“I’m just waiting for this all to make sense.”
–Nathan Petrelli

Title: “One of Us, One of Them”

Cast

Milo Ventimiglio as Peter Petrelli
Adrian Pasdar as Nathan Petrelli
Zachary Quinto as Sylar
Hayden Panettiere as Claire Bennett
Masi Oka as Hiro Nakamura
James Kyson Lee as Ando Masahashi
Jack Coleman as Noah Bennett
Jimmy Jean-Louis as the Haitian
Greg Grunburg as Matt Parkman
Christine Rose as Angela Petrelli
Brea Grant as Daphne Millbrook
Ashley Crow as Sandra Bennett
Jessalyn Gilsig as Meredith Gordon
Ali Larter as Tracy Strauss
Noah Gray-Cabey as Micah Sanders
Sendhil Ramamurthy as Mohinder Suresh

Premise

Under the influence of his pervy mommy, Sylar decides to be heroic and joins forces with Noah Bennet to capture the villains. In the midst of the villains’ ill-conceived plans, we learn about the fate of Peter, whose temporary body has powers similar to Marvel’s Black Bolt and some incarnations of DC’s Black Canary. Bennet, however, bides his time; he plans to kill Sylar at the first opportunity, which would seem to be the very scene where he announces this intention. The Haitian is standing by. If killing Sylar is so important, why doesn’t he act then?

Hiro, Ando, and Daphne engage in screwball comedy with the fate of the world at stake.

Claire’s mothers square off as the cheerleader decides she wants to become a superhero.

Tracy Strauss learns more about her connection to the deceased (for now, anyway) Niki Sanders.

Parkman continues his quest in Africa, where he finds a gallery of his life painted by an artist who depicts possible futures.

High Points

The Niki Sanders/Tracy Strauss has my interest. Yes, I rolled my eyes at how quickly Micah was able to find the connection. The “twin” aspect may seem clichéd, but it reflects the dichotomy that was part of the original character. We have the potential for a plot/character development here that would build on the series’ past in an interesting way. The final revelation may not have surprised everyone, but it could take the story somewhere interesting.

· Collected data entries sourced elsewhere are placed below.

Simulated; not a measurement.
{"formula": "CuGaTe2", "space_group": "I-42d", "property": "Raman spectrum", "method": {"name": "harmonic modes at Γ, from force constants by displacements in r²SCAN+rVV10, and Born charges and Raman tensors by perturbation theory in r²SCAN, with Placzek's formula for a powder's areas at 532 nm and 300 K, off resonance", "program": "The DFT code, with our own scripts for the modes, their symmetries and their areas", "known_error": "In our tests on 40 insulators, half of 110 measured Raman lines were met within 1.4%, and nine in ten within 7%."}, "notes": ["Strongest means of largest area. Widths aren't calculated, and a narrow line may stand taller.", "Stability away from Γ wasn't calculated.", "The values leave out spin–orbit coupling.", "The remaining notes are on the crystal's structure and ground state.", "r²SCAN+rVV10 puts Cu's and Ag's filled d levels too high, so such a compound's gap is typically 0.6 to 1.1 eV too narrow, and can close.", "With spin–orbit coupling a gap in r²SCAN+rVV10 is usually too narrow, so it needn't be nearer the real one than the gap without."], "caution": "Some of these results are doubtful; see the notes after them.", "structure": {"cell": {"a": 6.002, "c": 11.954}, "sites": [["Cu", "4a", 0, 0, 0], ["Ga", "4b", 0, 0, 0.5], ["Te", "8d", 0.2382, 0.25, 0.125]], "relaxed_in": "r²SCAN+rVV10", "starting_structure": "a calculated one from the Materials Project"}, "values": {"lines_allowed_by_symmetry": 13, "strongest_line_cm-1": null, "strongest_line_percent_of_area": null, "strongest_line_efficiency_1e-9_per_cm_per_sr": null, "total_efficiency_1e-9_per_cm_per_sr": null, "lines": [{"frequency_cm-1": 58, "symmetry": "E", "area_percent_of_strongest": null, "kinetic_energy_and_motion": "Te 56%, Cu 30%"}, {"frequency_cm-1": 76, "symmetry": "B2", "area_percent_of_strongest": null, "kinetic_energy_and_motion": "Te 48%, Cu 28%, Ga 25%"}, {"frequency_cm-1": 78, "symmetry": "E", "area_percent_of_strongest": null, "kinetic_energy_and_motion": "Te 59%, Ga 26%, Cu 15%"}, {"frequency_cm-1": 82, "symmetry": "B1", "area_percent_of_strongest": null, "kinetic_energy_and_motion": "Te 51%, Cu 30%, Ga 20%"}, {"frequency_cm-1": 136, "symmetry": "A1", "area_percent_of_strongest": null, "kinetic_energy_and_motion": "Te 100%"}, {"frequency_cm-1": 175, "symmetry": "E", "area_percent_of_strongest": null, "kinetic_energy_and_motion": "Cu 56%, Te 44%; stretches Cu–Te"}, {"frequency_cm-1": 179, "symmetry": "B2", "area_percent_of_strongest": null, "kinetic_energy_and_motion": "Cu 56%, Te 42%; stretches Cu–Te"}, {"frequency_cm-1": 199, "symmetry": "E", "area_percent_of_strongest": null, "kinetic_energy_and_motion": "Ga 62%, Te 38%; stretches Ga–Te"}, {"frequency_cm-1": 200, "symmetry": "B2", "area_percent_of_strongest": null, "kinetic_energy_and_motion": "Ga 56%, Te 44%; stretches Ga–Te"}, {"frequency_cm-1": 210, "symmetry": "B1", "area_percent_of_strongest": null, "kinetic_energy_and_motion": "Ga 71%, Te 29%; stretches Ga–Te"}], "other_lines_cm-1": [151, 164, 208], "optical_modes_by_where_symmetry_allows_them": {"Raman": "A1 + 3B1", "Raman and infrared": "3B2 + 6E", "neither Raman nor infrared": "2A2"}, "mean_electronic_permittivity": null}, "ground_state": {"method": "r²SCAN+rVV10", "program": "dft", "energy_above_hull_meV_per_atom": 0, "magnetic_order": "none"}, "notes_on_the_results": {"notes": ["Of the 13 lines, 10 are described in full.", "The program's own bound on the numerical error of the Raman tensors, in r²SCAN, stayed over a quarter of their largest entry on the meshes that were tried. That happens where the bands are light and the gap is narrow, and here the gap on the k-mesh is about 0.8 eV.", "The response to a field didn't converge with the k-points.", "The DFT code puts the error of ε∞ at 0.89. So the lines' areas, the permittivity and any longitudinal frequency are unsettled, and nothing that rests on them counts as a value.", "By the unsettled areas, the line of largest area, at 136 cm⁻¹ and of symmetry A1, has an efficiency of 22048 × 10⁻⁹ per cm and steradian, and 66% of the area of all the transverse lines. Together, they have 33600 in the same unit.", "The Raman tensors hadn't settled with the k-points and the real-space grids. The DFT code bounds their error by 75% of the largest entry, and a strength goes as their square.", "With a least direct gap of only 0.78 eV in r²SCAN+rVV10, the Raman strengths are rough, and in our test a gap of 1.2 eV gave ZnO the wrong strongest line. They grow fast as a gap narrows, so any error in the gap shows in them, and a laser of 2.33 eV that is near the real gap, or above it, gives other strengths, by resonance.", "Polar modes are given at their transverse frequencies, with only the Raman area that is scattered near those. Their longitudinal and oblique waves scatter at other frequencies, up to 219 cm⁻¹, and are left out of the lines, the total and the shares.", "The remaining notes are on the crystal's structure and ground state.", "Learned potentials relaxed some other structures of this formula and put them higher, and DFT didn't calculate them, so one may still be lower."]}, "run_times": {"this_property": ["r²SCAN+rVV10 finite-difference Γ-point phonons with their ground state, 2 runs (8 atoms): 4.0 min (800 k-points) and 4.6 min (200 k-points) on 16 vCPUs.", "r²SCAN DFPT permittivity and Born charges with their ground state (8 atoms, 200 k-points, 800-point k-mesh for the field's response in a reduced basis): 7.7 min on 16 vCPUs (Intel Xeon).", "r²SCAN DFPT permittivity and Born charges with their ground state (8 atoms, 800 k-points, 1,920-point k-mesh for the field's response in a reduced basis): 20 min on 32 vCPUs (AMD EPYC).", "r²SCAN DFPT Raman tensors and χ⁽²⁾ with their ground state, 3 runs (8 atoms): from 20 min (4×4×4 k-mesh, 6×6×6 k-mesh for the field's response in a reduced basis) to 71 min (5×5×5 k-mesh, 640-point k-mesh for the field's response in a reduced basis) on 16 vCPUs (AMD EPYC), summing to 2.6 h.", "r²SCAN single point (8 atoms, 200 k-points): 24 s on 4 vCPUs (Intel Xeon).", "Together these used 56 vCPU-hours."]}}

"CCSD(T)": 2.29}], "agreement": {"margin": 0.05, "all methods": {"on_each_member's_sign": {"agree": 52, "disagree": 0}, "on_each_pair's_order": {"agree": 1144, "disagree": 47, "too_close_to_tell": 135}}, "PBE0-D3(BJ) against ωB97M-V": {"on_each_member's_sign": {"agree": 52, "disagree": 0}, "on_each_pair's_order": {"agree": 1188, "disagree": 7, "too_close_to_tell": 131}, "mean_difference": -0.0869, "mean_absolute_difference_as_percent_of_the_mean_size": 3.6, "mean_absolute_difference_in_changes_between_members_as_percent_of_their_mean_size": 9.6}, "r²SCAN-D4 against ωB97M-V": {"on_each_member's_sign": {"agree": 52, "disagree": 0}, "on_each_pair's_order": {"agree": 1170, "disagree": 23, "too_close_to_tell": 133}, "mean_difference": -0.173, "mean_absolute_difference_as_percent_of_the_mean_size": 6.8, "mean_absolute_difference_in_changes_between_members_as_percent_of_their_mean_size": 13.6}, "B2GP-PLYP-D3(BJ) against ωB97M-V": {"on_each_member's_sign": {"agree": 52, "disagree": 0}, "on_each_pair's_order": {"agree": 1203, "disagree": 2, "too_close_to_tell": 121}, "mean_difference": 0.16, "mean_absolute_difference_as_percent_of_the_mean_size": 6.1, "mean_absolute_difference_in_changes_between_members_as_percent_of_their_mean_size": 10.5}, "CCSD(T) against ωB97M-V": {"on_each_member's_sign": {"agree": 48, "disagree": 0}, "on_each_pair's_order": {"agree": 1038, "disagree": 0, "too_close_to_tell": 90}, "mean_difference": 0.0515, "mean_absolute_difference_as_percent_of_the_mean_size": 2.0, "mean_absolute_difference_in_changes_between_members_as_percent_of_their_mean_size": 6.1}}}]}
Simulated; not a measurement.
{"reaction": "Al(CH3CH(CH3)O)(CH3)2 + Si(NH2)4 → Al(CH3)2(NH2) + Si(NH2)3(OCH(CH3)2)", "site": "Si(NH2)4 stands for an amino group. The surface is silicon nitride.", "what": "Exchange. It breaks Al–O and Si–N, and makes Al–N and Si–O.", "abbreviations": {"CH3CH(CH3)O": "isopropoxide"}, "about": "In area-selective deposition, unwanted growth often starts at a few sites or flaws of the surface that should stay bare. This is one first reaction at such a site, of a precursor, a fragment of one, an inhibitor, a co-reactant or a by-product. The second reactant is a small molecule that stands for one site of a surface, and its other groups only cap the bonds that would go on into the solid. It's free in the gas, so it lacks the solid's stiffness, crowding and neighbouring sites, and a cap that bends round and binds can set a value or a trend. Each molecule is taken as a monomer, though some dimerise, as many of Al's do. The entropies and rates are those of two free molecules, so they don't give a chance of sticking to a surface. The reaction was listed by rule, so the same pair may react faster in another way, and its molecules may never have been made. A complex may be held by a cap, and needn't be the lowest. Formulas show which atoms were joined at the start, and no multiple bonds.", "method": {"program": "PySCF 2.15.1, in Gaussian basis sets with density fitting. Elements beyond Kr have scalar-relativistic core potentials, and lighter ones no relativity.", "search": "The learned potential OrbMol-v2 searched each molecule's shapes, conformers and spins. It sought the path from random guesses with the bonds half made, and by drawing the free molecules together, and followed each saddle down on both sides. Isomers of one complex are taken to interconvert freely.", "structures": "The lowest few forms of each molecule and the lowest path's saddles were relaxed in ωB97X-D3(BJ), in def2-TZVP with def2-SVP on C and H. So were that path's intermediates, and the reactants' complex and the deepest one where the potential binds them by over 34 kJ/mol, in one whole spin. That functional also gave the harmonic vibrations (by finite differences), the dipoles, the Hirshfeld charges and the Mayer bond orders.", "energies": "Single points on those structures in def2-TZVPD, with no counterpoise correction. ωB97M-V is the main method, and each molecule has the spin that is lowest in it. Open shells are unrestricted, and so is a singlet saddle or d complex where ωB97X-D3(BJ) finds that lower. Those states were tested for stability only in that functional, from which the others start. r²SCAN has no exact exchange, and usually puts barriers too low. Spin–orbit coupling is left out, but for the levels of free O, OH and halogen atoms, which are from separate first-order PBE0 runs in our DFT code.", "CCSD(T)": "On restricted Hartree–Fock orbitals with a frozen core, in def2-TZVPP, plus MP2's change on going to def2-QZVPP. It isn't extrapolated to a complete basis. Transition metals' outer s and p shells, and the d shells of Ga to Br and In to I, are correlated in these valence bases with no counterpoise correction, which overbinds their saddles and complexes (by 9 to 26 kJ/mol, or 16 to 39%, in three tests in MP2).", "thermal_terms": "Ideal gases at 1 bar, of rigid rotors with unscaled harmonic vibrations, each in one conformer. The entropy of modes under about 100 cm⁻¹ is damped by Grimme's formula. All the methods share these terms.", "rates": "Transition-state theory from the free reactants over each saddle, with Eckart's tunnelling. That is in series with their meeting, as hard spheres 5 Å across, and with the products' parting, by detailed balance with such a meeting (or for a single product, with its falling apart at kT/h). They're forward rates, in the limit of high pressure, with any complex in a steady state. An error of 10 kJ/mol changes one eightfold at 300 °C. The shared entropies' error can be tenfold too, and isn't in the spread."}, "known_errors": ["Against measurements on small molecules, ωB97M-V missed three of our five marks. Its reaction enthalpies are off by 7 kJ/mol on average (8%) in 27 cases with no transition metal, which passed, and by 20 (24%) in 14 with one, which missed. Its 16 rates of abstraction are off threefold on average, which passed. Its 12 other rates are off twentyfold, and their changes between like cases by 106%, which missed. The worst are its only two of transition metals: Ti(NMe2)4 with NH3 is ten million times too slow, for no known reason, and Fe(CO)4 with H2, which changes spin, 20,000 times too fast. Its 20 activation energies are off by 7 kJ/mol (42%), which missed. In that order CCSD(T), which lacks that Ti case, is off by 6%, 16%, elevenfold, eightfold and 21%. Four more cases have no calculated rate. Nearly all the rates are of silanes and germanes, and none is of Mo, W, Ru, Rh or Ir, nor of an exchange between centres, a silylation, an addition to an oxo or a transfer of O.", "In 47 random cases with a rate, most of them small, a separate search from other random starts gave one over ten times higher in 1 (2%), by 300,000 times, and over ten times lower in 2.", "No site's model was checked against a measurement on a surface. In a test, further searches lowered about 2% of the saddles, by 8 to 58 kJ/mol, and 5% of the metals' products, by 7 to 70 kJ/mol (4 to over 60% of the reaction's enthalpy), mostly by closing a ring through an O or N. So a small difference between two sites may be chance."], "molecules": {"Al(CH3CH(CH3)O)(CH3)2": {"spin": "singlet", "reacting_bonds": ["Al–O 1.70 Å, order 1.14"], "charges_e": ["Al +0.61"], "dipole_D": 0.99, "symmetry_number": 1}, "Si(NH2)4": {"spin": "singlet", "reacting_bonds": ["Si–N 1.72 Å, order 1.18"], "charges_e": ["Si +0.46"], "dipole_D": 0.01, "symmetry_number": 4}, "Al(CH3)2(NH2)": {"spin": "singlet", "reacting_bonds": ["Al–N 1.78 Å, order 1.20"], "charges_e": ["Al +0.58"], "dipole_D": 0.51, "symmetry_number": 2}, "Si(NH2)3(OCH(CH3)2)": {"spin": "singlet", "reacting_bonds": ["Si–O 1.65 Å, order 1.15"], "charges_e": ["Si +0.48"], "dipole_D": 1.08, "symmetry_number": 1}}, "reaction_enthalpy_at_298_K_kJ_mol": {"ωB97M-V": -4.4, "PW6B95-D3(BJ)": -3.8, "PBE0-D3(BJ)": -3.2, "r²SCAN-D4": -3.9, "CCSD(T)": -4.4, "range": "1.2 kJ/mol, of values near zero", "signs": "agree"}, "of_which_zero_point_kJ_mol": -1.5, "reaction_entropy_at_298_K_J_mol_K": 2.9, "ωB97M-V_reaction_free_energy_at_1_bar_kJ_mol": {"100 °C": -5.6, "200 °C": -6.1, "300 °C": -6.7, "400 °C": -7.3}, "paths": [{"whole_spin": "singlet", "tries": 272, "path": "The lowest found. A lower one may exist.", "stages": [{"saddle_between": "the reactants' complex and an intermediate with both the old and the new bonds, by descents in DFT", "imaginary_mode_cm-1": "132i", "enthalpy_over_the_free_reactants_at_298_K_kJ_mol": {"ωB97M-V": -60.0, "PW6B95-D3(BJ)": -64.0, "PBE0-D3(BJ)": -61.7, "r²SCAN-D4": -60.1, "range": "4.0 kJ/mol, 7% of their mean size", "signs": "agree"}, "of_which_zero_point_kJ_mol": 11.9, "entropy_at_298_K_J_mol_K": -224.1, "parting": ["Al–O 1.84 Å, order 0.64", "Si–N 1.94 Å, order 0.79"], "forming": ["Al–N 1.92 Å, order 0.70", "Si–O 1.93 Å, order 0.56"], "charge_on_the_first_reactants_atoms_e": -0.02, "structure_Å": "Al 0.00 0.00 0.00; C 1.22 -1.41 -0.63; H 2.06 -1.01 -1.23; H 1.66 -1.96 0.21; H 0.70 -2.15 -1.26; C -1.47 -0.45 1.21; H -2.19 0.38 1.34; H -1.09 -0.70 2.22; H -2.05 -1.34 0.88; C -0.36 0.59 -3.70; H 0.26 -0.30 -3.50; H -0.97 0.39 -4.59; H 0.32 1.43 -3.92; C -1.24 0.90 -2.50; H -1.84 1.80 -2.70; C -2.20 -0.25 -2.18; H -2.83 0.00 -1.31; H -1.65 -1.18 -1.97; H -2.85 -0.44 -3.05; O -0.44 1.18 -1.34; N -0.21 3.68 -2.12; H -0.72 4.48 -1.77; H -0.62 3.35 -2.97; Si 0.70 2.69 -1.00; N 1.01 4.09 0.02; H 1.61 4.02 0.83; H 1.10 4.99 -0.41; N 0.90 1.59 0.59; H 1.91 1.53 0.74; H 0.49 2.03 1.40; N 2.14 2.11 -1.78; H 2.60 2.76 -2.39; H 2.12 1.19 -2.20"}, {"saddle_between": "an intermediate with both the old and the new bonds and the products' complex, by descents on the potential, whose saddle is like this one", "imaginary_mode_cm-1": "52i", "enthalpy_over_the_free_reactants_at_298_K_kJ_mol": {"ωB97M-V": -78.6, "PW6B95-D3(BJ)": -78.4, "PBE0-D3(BJ)": -74.9, "r²SCAN-D4": -75.4, "range": "3.7 kJ/mol, 5% of their mean size", "signs": "agree"}, "of_which_zero_point_kJ_mol": 6.4, "entropy_at_298_K_J_mol_K": -209.9, "parting": ["Al–O 1.94 Å, order 0.46", "Si–N 2.83 Å, order 0.11"], "forming": ["Al–N 1.85 Å, order 0.91", "Si–O 1.72 Å, order 0.84"], "charge_on_the_first_reactants_atoms_e": -0.01, "structure_Å": "Al 0.00 0.00 0.00; C 0.64 -1.68 -0.81; H 1.51 -1.52 -1.47; H -0.10 -2.26 -1.38; H 0.99 -2.35 0.00; C -1.56 0.01 1.21; H -2.37 -0.65 0.88; H -1.27 -0.33 2.22; H -1.98 1.02 1.31; C -0.32 0.24 -3.66; H 0.11 -0.70 -3.30; H 0.51 0.92 -3.91; H -0.90 0.04 -4.57; C -1.21 0.86 -2.60; H -1.63 1.80 -2.99; C -2.36 -0.03 -2.16; H -2.96 0.46 -1.38; H -3.00 -0.25 -3.02; H -1.99 -0.99 -1.76; O -0.41 1.24 -1.44; N -0.18 3.52 0.08; H 0.10 3.14 0.97; H -0.23 4.53 0.10; Si 0.35 2.78 -1.36; N 1.96 2.59 -1.91; H 2.41 3.41 -2.27; H 2.58 2.05 -1.33; N 1.39 1.05 0.62; H 1.36 1.39 1.57; H 2.33 0.69 0.48; N -0.32 3.82 -2.56; H -0.03 3.78 -3.52; H -1.21 4.26 -2.45"}], "lowest_complexes_found": [{"what": "the reactants' complex", "enthalpy_over_the_free_reactants_at_298_K_kJ_mol": {"ωB97M-V": -116.5, "PW6B95-D3(BJ)": -115.0, "PBE0-D3(BJ)": -120.4, "r²SCAN-D4": -119.7, "range": "5.4 kJ/mol, 5% of their mean size", "signs": "agree"}, "entropy_at_298_K_J_mol_K": -202.8, "parting": ["Al–O 1.75 Å, order 0.93", "Si–N 1.80 Å, order 0.92"], "forming": ["Al–N 2.05 Å, order 0.55", "Si–O 3.64 Å, order 0.00"], "charge_on_the_first_reactants_atoms_e": -0.25}, {"what": "an intermediate with both the old and the new bonds", "enthalpy_over_the_free_reactants_at_298_K_kJ_mol": {"ωB97M-V": -86.0, "PW6B95-D3(BJ)": -89.5, "PBE0-D3(BJ)": -87.1, "r²SCAN-D4": -85.6, "range": "3.9 kJ/mol, 4% of their mean size", "signs": "agree"}, "entropy_at_298_K_J_mol_K": -212.1, "parting": ["Al–O 1.86 Å, order 0.58", "Si–N 2.03 Å, order 0.70"], "forming": ["Al–N 1.91 Å, order 0.72", "Si–O 1.80 Å, order 0.67"], "charge_on_the_first_reactants_atoms_e": 0.01}]}], "rates": {"°C": [100, 200, 300, 400], "log10_rate_constant_cm3_per_molecule_and_s": {"ωB97M-V": [-9.9, -11.2, -12.2, -12.8], "PW6B95-D3(BJ)": [-9.7, -10.8, -11.8, -12.5], "PBE0-D3(BJ)": [-9.8, -11.1, -12.0, -12.7], "r²SCAN-D4": [-9.9, -11.2, -12.2, -12.8], "range": [0.2, 0.4, 0.4, 0.3]}, "ωB97M-V_log10_chance_per_collision": [-0.4, -1.8, -2.8, -3.5], "ωB97M-V_limited_at_300_°C_by": "a saddle", "ωB97M-V_tunnelling_factor_at_the_highest_saddle": [1.0, 1.0, 1.0, 1.0]}, "doubts": ["Some of these results are doubtful; see the notes after them."], "notes_on_the_results": {"doubts": ["The pair has a bound form at -117 kJ/mol in ωB97M-V, far under both the free reactants and the products. Unless only a cap holds that, the molecule may stay on the site instead, or react in another way.", "Its highest saddle lies below the free reactants in electronic energy, where transition-state theory overstates the rate. No barrier was sought on the way into the complex before it."]}, "run_times": ["search over shapes, conformers and spins, with the learned potential OrbMol-v2, 4 runs (12 to 21 atoms): 33 to 94 s each on 4 vCPUs (AMD EPYC).", "ωB97X-D3(BJ) relaxations and vibrations, and single points in four functionals, in PySCF, 3 runs (13 to 21 atoms): 249 to 938 s each on 8 vCPUs (AMD EPYC).", "ωB97X-D3(BJ) relaxations and vibrations, and single points in four functionals, in PySCF (12 atoms): 350 s on 4 vCPUs (AMD EPYC).", "search for a reaction's path, with the learned potential OrbMol-v2, 2 runs (33 atoms): 2,941 to 3,379 s each on 16 vCPUs (AMD EPYC).", "ωB97X-D3(BJ) saddle search and vibrations, and single points in four functionals, in PySCF, 2 runs (33 atoms): 6,018 to 9,253 s each on 16 vCPUs (AMD EPYC).", "ωB97X-D3(BJ) relaxation of a complex, its vibrations, and single points in four functionals, in PySCF, 2 runs (33 atoms): 4,607 to 6,191 s each on 16 vCPUs (AMD EPYC).", "CCSD(T) in a triple-zeta basis, and MP2 in that and a quadruple-zeta one, in PySCF (20 atoms): 2,099 s on 16 vCPUs (Intel Xeon).", "CCSD(T) in a triple-zeta basis, and MP2 in that and a quadruple-zeta one, in PySCF, 2 runs (12 to 13 atoms): 321 to 657 s each on 8 vCPUs (AMD EPYC, Intel Xeon).", "CCSD(T) in a triple-zeta basis, and MP2 in that and a quadruple-zeta one, in PySCF (21 atoms): 3,115 s on 32 vCPUs (AMD EPYC)."]}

As an aside: I know the show took some flack for slow pacing last year, but this phase of Strauss’ search didn’t need to resolve quite this quickly or this easily.

Low Point

The Hiro/Daphne/Ando plot obviously intends to restore the fun that once balanced the show’s angsty darkness. Sort of like how Lucas tried to recreate the fun of the original Star Wars films by introducing Jar Jar Binks. It doesn’t work for me. Firstly, I didn’t find the scenes to be that funny. Secondly and more significantly, Hiro grew over the last two years. In the first season, he took inspiration from his role model and became a hero. Then, he grew more worldly as he became that specific role model. He witnessed grim futures. He changed. Then he inherited a company. He’s no longer the charming otaku, the potentially heroic fool on the start of a great journey. Changing him back is poor writing, and does not bode well for Heroes. We have a show (as many of you have noted) where any dead person can return to life, any timeline can be changed, and, apparently, where any interesting character can be rewritten to suit the writers’ whims.

The Scores

Originality: 2/6. When the show isn’t ripping off every comic book ever written, it steals from itself. The former has at least been interesting; the latter just seems lazy.

Effects: 6/6. The effects remain good. I especially liked the time-freeze in the bank. Unfortunately, Heroes is falling into the trap of high-budget genre programming in the twenty-first century. They spend too much money on good visuals, and too little on good writing.

Story: 3/6.

Acting: 4/6 This episode features some of the weakest acting thus far, and the least consistent. Quinto does well when Sylar poses as an FBI agent; the scenes with his mother are nail-across-the-chalkboard painful.

Suresh isn’t even in this episode and I wanted to see him shot.

Emotional Response: 3/6

Production: 6/6

Overall: 4/6.

28/42.

Questions

1. What’s up with Claire’s age? The original pre-production publicity said she was 17. Her age is given as 16 during the first season, then as almost sixteen—even though she has been shown driving. Two years later, she is indeed 17. (Hayden Panettier, for the record, was born in 1989). Given that she is a teenager, this matters somewhat. I have a bigger concern than continuity regarding age: should the show last, I hope they don’t keep backdating her so she remains in high school.

2. Those of you who like the Suresh narration: why do you like it? I find it ponderous, pompous, pointless, and inappropriately intrusive. I really didn’t need it in an episode where the character doesn’t even appear.

3. Does anyone want to submit reviews? I think I’m giving this show one more week, and then switching to discussion-only posts. Maybe we could do “rotating fan viewer reviews.”